The Government has alerted the Latvian authorities to the statistically abnormal number of marriages that would allow non-EU nationals to sidestep immigration laws.

The department has given figures to its European counterparts that show 4,600 non-EU nationals may have married non-Irish EU citizens in order to exploit a loophole in an EU directive on the free movement of people.

Some 30% of the residency applicants were either failed asylum seekers or students who had outstayed their visas.

In 2006, Ireland implemented an EU directive enshrining the right of EU citizens to move and work freely throughout Europe.

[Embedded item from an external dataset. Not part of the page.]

["B", 0.7289, 0.7614, 0.8733]]}, "definitions": "The barrier for holes is the channel's valence edge less the insulator's, and that for electrons is the insulator's conduction edge less the channel's. By our own rule, the glass's valence edge passes over one filled level for every 20 anions, which in oxides usually puts it 0.2 to 0.7 eV under the highest, and with nitrogen can put it further. Its conduction edge passes over up to as many empty levels that are spread over fewer than ten atoms.", "notes_on_the_results": {"why_null": "Most of this design's stacks have no gap, so charge can cross their interfaces and pin the line-up. The mean barriers are left null, as are those of each stack with no gap."}, "run_times": ["r²SCAN and HSE06 on the channel's crystal in our DFT code (8 atoms): 26 s on 16 vCPUs (Intel Xeon).", "melt, quench and vibrations of the glass with PET-MAD, 6 runs (150 atoms): 3,141 to 7,347 s each on 4 vCPUs (AMD EPYC).", "r²SCAN relaxation of the glass in our DFT code, 6 runs (150 atoms): 185 to 853 s each on 16 vCPUs (AMD EPYC, Intel Xeon).", "levels of the glass in our DFT code, once with HSE06 and twice with dielectric-dependent PBE0, 6 runs (150 atoms): 237 to 1,122 s each on 16 vCPUs (AMD EPYC, Intel Xeon).", "melt and quench of the insulator on the channel with PET-MAD, 10 runs (271 atoms): 651 to 1,936 s each on 16 vCPUs (AMD EPYC, Intel Xeon).", "r²SCAN relaxation of the stack in our DFT code, 10 runs (271 atoms): 201 to 418 s each on 16 vCPUs (Intel Xeon)."]}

The Government at the time understood that its own rules on whether non-European spouses of an EU citizen could also avail of that right were implicit in the directive.

However, when four asylum seekers who had married non-Irish EU citizens in Ireland took their case against deportation to the European Court of Justice the Court found that they were entitled to avail of the freedom of movement directive.

To Ireland, Denmark and a number of other countries, the so called Metock Case effectively allowed non-EU nationals to sidestep immigration law, simply by marrying non-Irish EU citizens - mostly people from Eastern Europe.

Since the July ruling the Government has been working with an EU panel exploring the fallout from the Metock case.

- 4,600 non-EU nationals have applied for residence in Ireland - because they had married EU citizens - since the directive was introduced

- 30% of these were either failed asylum seekers or students who had outstayed their visas

- 10% of the EU spouses were Latvians

- 50% of the Latvians had married Pakistanis, Indians or Bangladeshis compared to only 39% who married non-EU citizens closer to home (Ukrainians, Belarusians, Russians, etc).

The Government says these marriages are statistically abnormal and cannot have arisen by chance.

At a meeting of EU Justice ministers in Brussels today Irish officials joined Denmark, Germany, Austria, the UK, the Czech Republic and Cyprus in calling for the Directive to be amended to prevent what the Government feels is its exploitation by illegal immigrants.

Minister for Justice Dermot Ahern was unable to attend because of the pairing row with Fine Gael.

The Government has raised with the Latvian government the allegedly exaggerated numbers of Latvians marrying Pakistanis and other nationalities from the subcontinent.

At today's meeting there were reservations from other member states about opening up and amending the directive.

Denmark, which led calls for the directive to be changed, was supported by Ireland, Austria, the Czech Republic, Germany, Britain and Cyprus.

When it was first adopted in 2004 the Government believed that its own rules - that a non-EU national would have to be resident in another EU member state before they could enjoy the entitlements of the freedom of movement directive - would be recognised by the directive.

However, the Metock ruling at the European Court of Justice in July, disagreed with this interpretation.